HOW TO COMPLETE THIS TASK
Please answer these from the gold company passage below, keeping the same numbering.
1. In which country is the Caspiche deposit?
2. How much money does Exeter Resource Corp. have in the treasury?
3. At what gold price is the project of Clifton Star Resources Inc. described as marginal?

[EXERCISE PASSAGE]

Another company that has interesting optionality is Exeter Resource Corp. (XRA:NYSE.MKT; XRC:TSX; EXB:FSE), whose gold-copper Caspiche deposit in Chile has been modeled for multiple mining scenarios. The limiting factor is water access. The company is sufficiently funded with the $12M it needs to complete its studies and get its environmental permits for the smaller-scale scenarios. It has $40M in the treasury, which puts it in excellent shape to continue to advance the understanding of the deposit, search for water and be ready to move at different scales of production when gold starts to move on the upside.
The most extreme scenario is Clifton Star Resources Inc. (CFO:TSX.V; C3T:FSE) whose project is marginal at $1,300/oz gold. It is facing a balloon payment and an extremely low valuation right now so it would definitely benefit from gold jumping back through $1,500/oz.

[/EXERCISE PASSAGE]
[RECORD EXTRACTS]

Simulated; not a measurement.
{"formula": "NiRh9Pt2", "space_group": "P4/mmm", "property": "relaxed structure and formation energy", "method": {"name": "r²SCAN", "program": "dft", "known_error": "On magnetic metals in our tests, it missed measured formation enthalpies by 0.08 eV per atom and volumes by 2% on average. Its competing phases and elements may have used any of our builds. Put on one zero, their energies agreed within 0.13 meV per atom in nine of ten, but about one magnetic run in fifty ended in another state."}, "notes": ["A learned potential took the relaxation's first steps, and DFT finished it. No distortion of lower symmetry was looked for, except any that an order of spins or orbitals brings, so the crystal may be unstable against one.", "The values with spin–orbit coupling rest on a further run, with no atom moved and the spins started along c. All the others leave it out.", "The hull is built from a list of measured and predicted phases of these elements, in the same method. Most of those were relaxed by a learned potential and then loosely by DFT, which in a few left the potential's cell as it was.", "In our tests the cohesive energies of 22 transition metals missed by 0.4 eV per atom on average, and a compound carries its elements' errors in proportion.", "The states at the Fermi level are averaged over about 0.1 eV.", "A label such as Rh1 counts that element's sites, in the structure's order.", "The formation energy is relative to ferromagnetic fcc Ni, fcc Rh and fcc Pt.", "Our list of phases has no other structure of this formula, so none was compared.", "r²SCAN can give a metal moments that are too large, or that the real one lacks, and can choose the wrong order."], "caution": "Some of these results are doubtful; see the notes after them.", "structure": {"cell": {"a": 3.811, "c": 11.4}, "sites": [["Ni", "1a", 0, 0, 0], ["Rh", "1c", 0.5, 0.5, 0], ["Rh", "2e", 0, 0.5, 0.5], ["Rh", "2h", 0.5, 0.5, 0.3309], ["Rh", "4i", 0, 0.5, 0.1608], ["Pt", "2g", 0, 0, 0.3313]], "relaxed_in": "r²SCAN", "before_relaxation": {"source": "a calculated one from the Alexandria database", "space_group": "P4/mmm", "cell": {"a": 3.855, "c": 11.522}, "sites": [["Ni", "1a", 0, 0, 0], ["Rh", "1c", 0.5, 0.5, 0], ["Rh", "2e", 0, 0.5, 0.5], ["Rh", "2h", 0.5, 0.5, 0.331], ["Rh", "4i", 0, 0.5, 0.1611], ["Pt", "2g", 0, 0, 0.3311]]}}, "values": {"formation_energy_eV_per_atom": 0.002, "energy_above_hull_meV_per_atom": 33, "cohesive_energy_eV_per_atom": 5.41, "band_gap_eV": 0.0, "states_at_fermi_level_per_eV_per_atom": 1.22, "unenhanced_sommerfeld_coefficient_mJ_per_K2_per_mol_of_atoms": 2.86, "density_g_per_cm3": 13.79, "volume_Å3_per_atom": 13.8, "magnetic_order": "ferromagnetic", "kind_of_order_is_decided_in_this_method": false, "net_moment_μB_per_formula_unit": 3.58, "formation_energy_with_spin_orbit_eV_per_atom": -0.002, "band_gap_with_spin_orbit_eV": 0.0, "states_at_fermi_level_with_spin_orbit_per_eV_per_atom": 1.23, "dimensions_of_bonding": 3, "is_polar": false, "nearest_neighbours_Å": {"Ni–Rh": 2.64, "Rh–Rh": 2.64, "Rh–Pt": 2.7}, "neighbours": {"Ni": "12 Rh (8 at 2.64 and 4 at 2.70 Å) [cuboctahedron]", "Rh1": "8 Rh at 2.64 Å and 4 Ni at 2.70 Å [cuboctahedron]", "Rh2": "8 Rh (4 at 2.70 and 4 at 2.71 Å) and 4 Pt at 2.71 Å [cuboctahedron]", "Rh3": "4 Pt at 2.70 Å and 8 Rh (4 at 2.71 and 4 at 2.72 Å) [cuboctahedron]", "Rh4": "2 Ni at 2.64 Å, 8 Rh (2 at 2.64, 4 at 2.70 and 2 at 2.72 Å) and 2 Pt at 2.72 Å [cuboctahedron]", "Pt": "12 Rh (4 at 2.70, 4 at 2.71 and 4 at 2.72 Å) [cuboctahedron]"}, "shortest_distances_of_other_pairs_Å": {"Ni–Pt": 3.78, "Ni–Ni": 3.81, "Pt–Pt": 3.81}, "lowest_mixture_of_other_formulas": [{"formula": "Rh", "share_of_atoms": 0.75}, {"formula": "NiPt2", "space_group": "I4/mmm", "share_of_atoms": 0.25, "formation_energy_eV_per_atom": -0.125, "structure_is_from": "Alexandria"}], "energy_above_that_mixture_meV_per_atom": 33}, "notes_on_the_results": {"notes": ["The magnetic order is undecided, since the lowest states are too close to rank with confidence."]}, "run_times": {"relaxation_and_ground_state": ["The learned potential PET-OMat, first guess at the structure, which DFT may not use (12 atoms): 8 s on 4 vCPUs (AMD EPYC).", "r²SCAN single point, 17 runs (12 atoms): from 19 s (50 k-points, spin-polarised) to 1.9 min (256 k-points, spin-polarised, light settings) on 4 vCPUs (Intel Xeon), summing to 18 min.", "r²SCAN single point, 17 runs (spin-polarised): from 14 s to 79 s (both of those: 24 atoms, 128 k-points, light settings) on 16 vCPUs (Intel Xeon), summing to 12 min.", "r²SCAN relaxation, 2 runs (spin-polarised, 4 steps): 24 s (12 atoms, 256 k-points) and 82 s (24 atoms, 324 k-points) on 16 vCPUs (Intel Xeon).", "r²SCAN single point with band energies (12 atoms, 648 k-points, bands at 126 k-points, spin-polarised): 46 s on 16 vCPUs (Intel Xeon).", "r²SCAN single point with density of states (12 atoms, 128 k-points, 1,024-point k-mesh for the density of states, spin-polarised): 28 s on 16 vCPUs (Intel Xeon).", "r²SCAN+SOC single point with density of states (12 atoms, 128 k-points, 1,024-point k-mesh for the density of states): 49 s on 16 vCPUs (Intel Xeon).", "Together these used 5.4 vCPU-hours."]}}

[/RECORD EXTRACTS]
[RECORD EXTRACTS]

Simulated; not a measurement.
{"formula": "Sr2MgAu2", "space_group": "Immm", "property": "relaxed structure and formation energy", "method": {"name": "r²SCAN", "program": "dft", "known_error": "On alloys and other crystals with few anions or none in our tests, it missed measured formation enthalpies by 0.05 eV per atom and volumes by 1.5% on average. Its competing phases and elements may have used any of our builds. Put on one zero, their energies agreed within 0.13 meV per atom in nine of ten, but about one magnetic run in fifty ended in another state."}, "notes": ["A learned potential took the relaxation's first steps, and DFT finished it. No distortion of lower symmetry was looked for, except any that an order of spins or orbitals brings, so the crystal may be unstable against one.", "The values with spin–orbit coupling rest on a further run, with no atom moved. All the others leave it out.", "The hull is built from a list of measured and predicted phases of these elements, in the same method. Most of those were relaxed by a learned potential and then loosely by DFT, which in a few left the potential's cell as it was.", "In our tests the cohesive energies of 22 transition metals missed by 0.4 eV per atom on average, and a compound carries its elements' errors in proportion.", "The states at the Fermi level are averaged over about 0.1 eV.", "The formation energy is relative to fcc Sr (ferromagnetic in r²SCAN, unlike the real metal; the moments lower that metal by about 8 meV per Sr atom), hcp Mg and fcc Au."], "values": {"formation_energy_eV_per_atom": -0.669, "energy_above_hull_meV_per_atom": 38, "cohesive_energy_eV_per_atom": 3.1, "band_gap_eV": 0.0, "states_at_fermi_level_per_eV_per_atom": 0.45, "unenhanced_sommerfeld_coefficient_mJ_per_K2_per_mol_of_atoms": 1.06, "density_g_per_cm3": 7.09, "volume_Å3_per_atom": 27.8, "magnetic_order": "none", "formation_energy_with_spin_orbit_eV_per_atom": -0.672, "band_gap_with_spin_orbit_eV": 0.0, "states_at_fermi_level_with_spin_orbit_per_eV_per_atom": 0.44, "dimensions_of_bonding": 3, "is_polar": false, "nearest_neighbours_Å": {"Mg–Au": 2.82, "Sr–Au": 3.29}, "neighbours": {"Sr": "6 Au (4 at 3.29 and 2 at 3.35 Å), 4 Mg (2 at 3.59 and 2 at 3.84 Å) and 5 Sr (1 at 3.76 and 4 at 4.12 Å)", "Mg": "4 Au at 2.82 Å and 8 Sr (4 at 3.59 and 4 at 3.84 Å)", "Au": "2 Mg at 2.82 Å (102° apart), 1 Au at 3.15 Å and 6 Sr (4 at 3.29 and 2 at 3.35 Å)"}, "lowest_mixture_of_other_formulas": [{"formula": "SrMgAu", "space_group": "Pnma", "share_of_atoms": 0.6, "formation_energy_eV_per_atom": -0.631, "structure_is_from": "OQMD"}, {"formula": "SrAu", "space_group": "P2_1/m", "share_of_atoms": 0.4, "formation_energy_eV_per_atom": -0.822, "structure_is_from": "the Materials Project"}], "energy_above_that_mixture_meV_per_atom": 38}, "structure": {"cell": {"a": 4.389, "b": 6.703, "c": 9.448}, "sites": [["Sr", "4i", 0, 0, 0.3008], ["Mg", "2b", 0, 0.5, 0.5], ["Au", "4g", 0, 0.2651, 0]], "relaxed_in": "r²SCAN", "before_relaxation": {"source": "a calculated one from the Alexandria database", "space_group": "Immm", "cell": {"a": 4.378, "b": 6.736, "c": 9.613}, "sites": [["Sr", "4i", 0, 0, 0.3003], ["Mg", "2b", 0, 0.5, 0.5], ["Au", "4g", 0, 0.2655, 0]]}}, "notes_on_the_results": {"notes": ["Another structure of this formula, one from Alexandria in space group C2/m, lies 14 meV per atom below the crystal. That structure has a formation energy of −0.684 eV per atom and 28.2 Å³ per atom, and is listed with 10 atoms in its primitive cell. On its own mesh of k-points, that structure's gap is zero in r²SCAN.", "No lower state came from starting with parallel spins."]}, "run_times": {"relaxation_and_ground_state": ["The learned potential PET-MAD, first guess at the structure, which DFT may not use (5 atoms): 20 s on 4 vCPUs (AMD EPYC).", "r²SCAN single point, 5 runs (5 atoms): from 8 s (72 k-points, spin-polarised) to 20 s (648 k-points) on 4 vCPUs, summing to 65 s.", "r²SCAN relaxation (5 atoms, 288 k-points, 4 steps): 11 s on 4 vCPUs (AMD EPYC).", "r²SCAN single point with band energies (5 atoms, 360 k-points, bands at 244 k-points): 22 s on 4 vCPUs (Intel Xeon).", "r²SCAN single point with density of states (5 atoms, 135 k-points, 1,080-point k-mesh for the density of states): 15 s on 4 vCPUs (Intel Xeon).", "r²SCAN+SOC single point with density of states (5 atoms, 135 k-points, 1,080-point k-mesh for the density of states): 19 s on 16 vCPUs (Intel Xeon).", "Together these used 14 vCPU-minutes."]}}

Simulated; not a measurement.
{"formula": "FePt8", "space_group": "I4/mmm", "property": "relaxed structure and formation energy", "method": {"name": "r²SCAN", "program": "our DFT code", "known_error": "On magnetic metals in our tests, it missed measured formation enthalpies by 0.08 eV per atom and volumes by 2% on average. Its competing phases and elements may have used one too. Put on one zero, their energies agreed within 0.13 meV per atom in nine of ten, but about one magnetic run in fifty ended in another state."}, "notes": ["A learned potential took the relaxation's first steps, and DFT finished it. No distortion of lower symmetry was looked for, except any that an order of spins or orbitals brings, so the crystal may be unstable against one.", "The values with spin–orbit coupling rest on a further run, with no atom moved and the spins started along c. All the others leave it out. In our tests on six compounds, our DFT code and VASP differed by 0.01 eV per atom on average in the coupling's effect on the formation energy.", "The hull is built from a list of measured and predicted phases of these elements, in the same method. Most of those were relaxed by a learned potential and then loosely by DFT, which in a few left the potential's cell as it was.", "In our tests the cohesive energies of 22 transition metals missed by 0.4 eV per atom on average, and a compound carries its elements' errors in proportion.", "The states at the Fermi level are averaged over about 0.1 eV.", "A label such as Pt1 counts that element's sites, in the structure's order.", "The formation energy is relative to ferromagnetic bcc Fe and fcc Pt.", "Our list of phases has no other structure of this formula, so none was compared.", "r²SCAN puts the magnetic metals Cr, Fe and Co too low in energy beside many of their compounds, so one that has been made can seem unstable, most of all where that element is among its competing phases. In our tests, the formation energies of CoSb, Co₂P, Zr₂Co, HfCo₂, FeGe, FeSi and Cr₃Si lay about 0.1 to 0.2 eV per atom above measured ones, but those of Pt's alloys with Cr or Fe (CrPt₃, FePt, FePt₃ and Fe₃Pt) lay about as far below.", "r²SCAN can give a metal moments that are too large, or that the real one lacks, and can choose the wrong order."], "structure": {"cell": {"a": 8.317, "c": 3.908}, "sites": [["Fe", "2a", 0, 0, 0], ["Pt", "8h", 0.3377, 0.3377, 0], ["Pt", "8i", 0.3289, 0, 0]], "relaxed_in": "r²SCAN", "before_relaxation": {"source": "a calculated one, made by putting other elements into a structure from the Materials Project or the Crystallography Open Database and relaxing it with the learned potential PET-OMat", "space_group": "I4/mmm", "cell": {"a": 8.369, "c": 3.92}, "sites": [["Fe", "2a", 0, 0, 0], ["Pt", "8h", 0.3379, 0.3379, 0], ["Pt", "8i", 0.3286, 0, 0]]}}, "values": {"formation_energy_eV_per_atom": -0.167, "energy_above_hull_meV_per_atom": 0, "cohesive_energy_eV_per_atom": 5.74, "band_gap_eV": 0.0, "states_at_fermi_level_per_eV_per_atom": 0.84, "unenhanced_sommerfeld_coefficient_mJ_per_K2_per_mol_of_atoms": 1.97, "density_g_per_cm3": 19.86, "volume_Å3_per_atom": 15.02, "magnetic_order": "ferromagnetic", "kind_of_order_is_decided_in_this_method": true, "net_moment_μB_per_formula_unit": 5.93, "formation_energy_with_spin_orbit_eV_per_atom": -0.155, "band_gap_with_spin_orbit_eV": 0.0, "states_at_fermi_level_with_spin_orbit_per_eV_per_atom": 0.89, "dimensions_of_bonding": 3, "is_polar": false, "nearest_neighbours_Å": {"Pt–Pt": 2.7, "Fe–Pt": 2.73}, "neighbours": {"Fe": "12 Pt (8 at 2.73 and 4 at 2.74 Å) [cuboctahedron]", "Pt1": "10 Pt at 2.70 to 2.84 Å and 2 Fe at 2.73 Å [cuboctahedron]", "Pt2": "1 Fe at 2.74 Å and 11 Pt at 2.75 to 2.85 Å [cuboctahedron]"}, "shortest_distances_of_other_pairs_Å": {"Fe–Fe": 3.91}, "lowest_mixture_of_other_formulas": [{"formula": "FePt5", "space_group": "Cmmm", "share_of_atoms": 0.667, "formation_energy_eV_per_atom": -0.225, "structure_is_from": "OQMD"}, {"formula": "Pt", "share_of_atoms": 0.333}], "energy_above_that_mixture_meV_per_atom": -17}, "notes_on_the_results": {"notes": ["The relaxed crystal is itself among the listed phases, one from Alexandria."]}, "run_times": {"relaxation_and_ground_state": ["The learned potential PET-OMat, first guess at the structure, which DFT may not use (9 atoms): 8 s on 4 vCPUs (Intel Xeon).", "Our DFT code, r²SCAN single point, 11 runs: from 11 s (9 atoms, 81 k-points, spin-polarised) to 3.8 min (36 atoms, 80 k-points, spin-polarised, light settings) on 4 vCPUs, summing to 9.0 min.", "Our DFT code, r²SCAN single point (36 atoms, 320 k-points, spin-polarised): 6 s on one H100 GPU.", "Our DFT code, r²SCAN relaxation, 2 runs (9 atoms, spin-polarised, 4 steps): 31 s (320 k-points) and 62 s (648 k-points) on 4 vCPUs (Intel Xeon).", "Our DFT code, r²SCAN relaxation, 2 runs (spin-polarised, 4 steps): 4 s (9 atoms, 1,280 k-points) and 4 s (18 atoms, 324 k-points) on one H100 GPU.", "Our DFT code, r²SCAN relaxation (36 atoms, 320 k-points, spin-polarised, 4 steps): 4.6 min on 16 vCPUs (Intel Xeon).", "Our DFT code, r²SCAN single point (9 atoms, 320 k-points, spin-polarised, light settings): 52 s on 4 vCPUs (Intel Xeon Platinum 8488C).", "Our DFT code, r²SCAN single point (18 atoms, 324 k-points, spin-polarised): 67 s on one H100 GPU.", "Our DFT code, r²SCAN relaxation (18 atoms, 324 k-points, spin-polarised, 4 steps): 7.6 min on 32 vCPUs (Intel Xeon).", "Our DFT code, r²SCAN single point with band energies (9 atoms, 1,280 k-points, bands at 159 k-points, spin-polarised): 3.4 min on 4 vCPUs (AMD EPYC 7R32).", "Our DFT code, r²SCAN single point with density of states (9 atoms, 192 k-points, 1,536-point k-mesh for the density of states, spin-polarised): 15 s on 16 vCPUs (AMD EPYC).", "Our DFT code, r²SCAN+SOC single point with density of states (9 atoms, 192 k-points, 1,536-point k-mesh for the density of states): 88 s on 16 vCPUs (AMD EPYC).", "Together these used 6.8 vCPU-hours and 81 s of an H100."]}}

[/RECORD EXTRACTS]

SOLUTION
1. Chile
2. $40M
3. $1,300/oz